The pope said all religious leaders had a “duty to reject every nuance of approval from the word war”.
“I am thinking in particular of Yemen, Syria, Iraq and Libya,” he said at the interfaith meeting attended by Sheikh Ahmed and UAE leaders.
Yemen is the scene of what the UN calls the world’s worst humanitarian crisis, triggered by the intervention of Saudi Arabia, the UAE and their allies in a war between the government and Huthi rebels.
More than 10 million Yemenis now risk imminent starvation.
The UAE, which prides itself on its religious diversity in the Gulf, is also a member of the US-led coalition battling the Islamic State group in both Syria and Iraq.

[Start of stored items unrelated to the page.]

Relaxed crystal structures

KZn11 (I41/amd), relaxed in r2SCAN:
{"group": "I4_1/amd", "origin": 2, "cell": {"a": 10.632, "c": 6.825}, "sites": [["K", "4a", 0, 0.75, 0.125], ["Zn", "4b", 0, 0.25, 0.375], ["Zn", "8d", 0, 0, 0.5], ["Zn", "32i", 0.1227, 0.0424, 0.1831]]}

Li11Sr (I41/amd), relaxed in r2SCAN:
{"group": "I4_1/amd", "origin": 2, "cell": {"a": 12.171, "c": 7.864}, "sites": [["Li", "4a", 0, 0.75, 0.125], ["Li", "8c", 0, 0, 0], ["Li", "32i", 0.1239, 0.0457, 0.6821], ["Sr", "4b", 0, 0.25, 0.375]]}

Zn11Pb (I41/amd), relaxed in r2SCAN:
{"group": "I4_1/amd", "origin": 2, "cell": {"a": 10.644, "c": 6.77}, "sites": [["Zn", "4a", 0, 0.75, 0.125], ["Zn", "8c", 0, 0, 0], ["Zn", "32i", 0.1226, 0.0439, 0.6818], ["Pb", "4b", 0, 0.25, 0.375]]}

NaZn11 (I41/amd), relaxed in r2SCAN:
{"group": "I4_1/amd", "origin": 2, "cell": {"a": 10.542, "c": 6.734}, "sites": [["Na", "4a", 0, 0.75, 0.125], ["Zn", "4b", 0, 0.25, 0.375], ["Zn", "8d", 0, 0, 0.5], ["Zn", "32i", 0.1217, 0.0436, 0.181]]}

ThZn11 (I41/amd), relaxed in r2SCAN:
{"group": "I4_1/amd", "origin": 2, "cell": {"a": 10.46, "c": 6.826}, "sites": [["Th", "4a", 0, 0.75, 0.125], ["Zn", "4b", 0, 0.25, 0.375], ["Zn", "8d", 0, 0, 0.5], ["Zn", "32i", 0.1223, 0.0448, 0.178]]}

CaZn11 (I41/amd), relaxed in PBEsol:
{"group": "I4_1/amd", "origin": 2, "cell": {"a": 10.452, "c": 6.696}, "sites": [["Ca", "4a", 0, 0.75, 0.125], ["Zn", "4b", 0, 0.25, 0.375], ["Zn", "8d", 0, 0, 0.5], ["Zn", "32i", 0.1217, 0.0444, 0.1784]]}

Sheikh Ahmed, who stressed in a speech that religion must never be used to justify violence, and the pope signed on Monday a document that Al-Azhar and the Vatican will work together to fight extremism.
– Citizenship rights –
Abu Dhabi Crown Prince Sheikh Mohammed bin Zayed, one of the most powerful rulers in the seven emirates, on Monday gifted the pope a deed for the plot of land on which the first church in the UAE was built.

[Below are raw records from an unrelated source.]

Relaxed crystal structures

Cu3SbSe4 (I-42m), relaxed in PBE:
{"group": "I-42m", "cell": {"a": 5.73, "c": 11.399}, "sites": [["Cu", "2a", 0, 0, 0], ["Cu", "4d", 0, 0.5, 0.25], ["Sb", "2b", 0, 0, 0.5], ["Se", "8i", 0.2318, 0.2318, 0.1346]]}

LaSbSe (P4/nmm), relaxed in PBE:
{"group": "P4/nmm", "origin": 2, "cell": {"a": 4.279, "c": 9.29}, "sites": [["Sb", "2a", 0.75, 0.25, 0], ["La", "2c", 0.25, 0.25, 0.2981], ["Se", "2c", 0.25, 0.25, 0.6304]]}

La4SbSe3 (Pm-3m), relaxed in PBE:
{"group": "Pm-3m", "cell": {"a": 6.233}, "sites": [["Sb", "1a", 0, 0, 0], ["Se", "3c", 0, 0.5, 0.5], ["La", "3d", 0.5, 0, 0], ["La", "1b", 0.5, 0.5, 0.5]]}

La4IrSbSe2 (I4/mmm), relaxed in PBE:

Pope Francis in turn gave the crown prince a framed medallion of the meeting between St. Francis Assisi — the pope’s namesake — and the Sultan of Egypt Malek al-Kamel, in 1219.

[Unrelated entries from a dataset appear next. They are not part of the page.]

Relaxed structures: VNi2Zn

In VNi2Zn, every Ni atom was replaced by Co or Pd. Each began in the structure of VNi2Zn, and the atoms and the lattice relaxed within its symmetry.

VNi2Zn (P4/mmm), relaxed in WC (Quantum ESPRESSO):
{"group": "P4/mmm", "cell": {"a": 2.555, "c": 7.032}, "sites": [["Ni", "2h", 0.5, 0.5, 0.25], ["V", "1a", 0, 0, 0], ["Zn", "1b", 0, 0, 0.5]]}

VNi2Zn (P4/mmm), relaxed in r2SCAN-L (VASP):
{"group": "P4/mmm", "cell": {"a": 2.58, "c": 7.092}, "sites": [["Ni", "2h", 0.5, 0.5, 0.2502], ["V", "1a", 0, 0, 0], ["Zn", "1b", 0, 0, 0.5]]}

VNi2Zn (P4/mmm), relaxed in HSE06 (our DFT code):
{"group": "P4/mmm", "cell": {"a": 2.558, "c": 7.1}, "sites": [["Ni", "2h", 0.5, 0.5, 0.2504], ["V", "1a", 0, 0, 0], ["Zn", "1b", 0, 0, 0.5]]}

VNi2Zn (P4/mmm), relaxed in LDA (SIESTA):
{"group": "P4/mmm", "cell": {"a": 2.535, "c": 6.87}, "sites": [["Ni", "2h", 0.5, 0.5, 0.2516], ["V", "1a", 0, 0, 0], ["Zn", "1b", 0, 0, 0.5]]}

VCo2Zn (P4/mmm), relaxed in PBEsol (our DFT code):
{"group": "P4/mmm", "cell": {"a": 2.88, "c": 5.467}, "sites": [["Co", "2h", 0.5, 0.5, 0.237], ["V", "1a", 0, 0, 0], ["Zn", "1b", 0, 0, 0.5]]}

VCo2Zn (P4/mmm), relaxed in WC (Quantum ESPRESSO):
{"group": "P4/mmm", "cell": {"a": 2.881, "c": 5.465}, "sites": [["Co", "2h", 0.5, 0.5, 0.2369], ["V", "1a", 0, 0, 0], ["Zn", "1b", 0, 0, 0.5]]}

VCo2Zn (P4/mmm), relaxed in r2SCAN-L (VASP):
{"group": "P4/mmm", "cell": {"a": 2.903, "c": 5.526}, "sites": [["Co", "2h", 0.5, 0.5, 0.2361], ["V", "1a", 0, 0, 0], ["Zn", "1b", 0, 0, 0.5]]}

VCo2Zn (P4/mmm), relaxed in HSE06 (our DFT code):
{"group": "P4/mmm", "cell": {"a": 2.874, "c": 5.544}, "sites": [["Co", "2h", 0.5, 0.5, 0.2297], ["V", "1a", 0, 0, 0], ["Zn", "1b", 0, 0, 0.5]]}

VPd2Zn (P4/mmm), relaxed in WC (Quantum ESPRESSO):
{"group": "P4/mmm", "cell": {"a": 2.736, "c": 7.346}, "sites": [["Pd", "2h", 0.5, 0.5, 0.2507], ["V", "1a", 0, 0, 0], ["Zn", "1b", 0, 0, 0.5]]}

VPd2Zn (P4/mmm), relaxed in r2SCAN-L (VASP):
{"group": "P4/mmm", "cell": {"a": 2.764, "c": 7.441}, "sites": [["Pd", "2h", 0.5, 0.5, 0.2508], ["V", "1a", 0, 0, 0], ["Zn", "1b", 0, 0, 0.5]]}

VPd2Zn (P4/mmm), relaxed in LDA (SIESTA):
{"group": "P4/mmm", "cell": {"a": 2.7, "c": 7.278}, "sites": [["Pd", "2h", 0.5, 0.5, 0.2509], ["V", "1a", 0, 0, 0], ["Zn", "1b", 0, 0, 0.5]]}

VPd2Zn (P4/mmm), held on the lattice of VNi2Zn, relaxed in r2SCAN (our DFT code):
{"group": "P4/mmm", "cell": {"a": 2.564, "c": 7.044}, "sites": [["Pd", "2h", 0.5, 0.5, 0.2547], ["V", "1a", 0, 0, 0], ["Zn", "1b", 0, 0, 0.5]]}

VPd2Zn (P4/mmm), held on the lattice of VNi2Zn, relaxed in PBEsol (our DFT code):
{"group": "P4/mmm", "cell": {"a": 2.554, "c": 7.028}, "sites": [["Pd", "2h", 0.5, 0.5, 0.2536], ["V", "1a", 0, 0, 0], ["Zn", "1b", 0, 0, 0.5]]}

VPd2Zn (P4/mmm), held on the lattice of VNi2Zn, relaxed in WC (Quantum ESPRESSO):
{"group": "P4/mmm", "cell": {"a": 2.555, "c": 7.032}, "sites": [["Pd", "2h", 0.5, 0.5, 0.2536], ["V", "1a", 0, 0, 0], ["Zn", "1b", 0, 0, 0.5]]}

VPd2Zn (P4/mmm), held on the lattice of VNi2Zn, relaxed in r2SCAN-L (VASP):
{"group": "P4/mmm", "cell": {"a": 2.58, "c": 7.091}, "sites": [["Pd", "2h", 0.5, 0.5, 0.254], ["V", "1a", 0, 0, 0], ["Zn", "1b", 0, 0, 0.5]]}

VPd2Zn (P4/mmm), held on the lattice of VNi2Zn, relaxed in HSE06 (our DFT code):
{"group": "P4/mmm", "cell": {"a": 2.559, "c": 7.099}, "sites": [["Pd", "2h", 0.5, 0.5, 0.2539], ["V", "1a", 0, 0, 0], ["Zn", "1b", 0, 0, 0.5]]}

While the pope did not openly discuss politics, he called for “the full recognition” of rights for people across the Middle East, a potential reference to communities including Shiites in Saudi Arabia, refugees and migrants, stateless peoples and other minorities.
The pontiff called for “concrete opportunities for (interfaith) meeting, not only here but in the entire beloved region, a focal point of the Middle East”.
“I look forward to societies where people of different beliefs have the same right of citizenship and where only in the case of violence in any of its forms is that right removed,” he said.
– ‘Year of tolerance’ –
The UAE has dubbed 2019 its “year of tolerance”, but rights groups have criticised the country for its role in Yemen, where an estimated 10,000 people have been killed since the Saudi-led alliance including the UAE joined the government’s fight against the Huthis in 2015.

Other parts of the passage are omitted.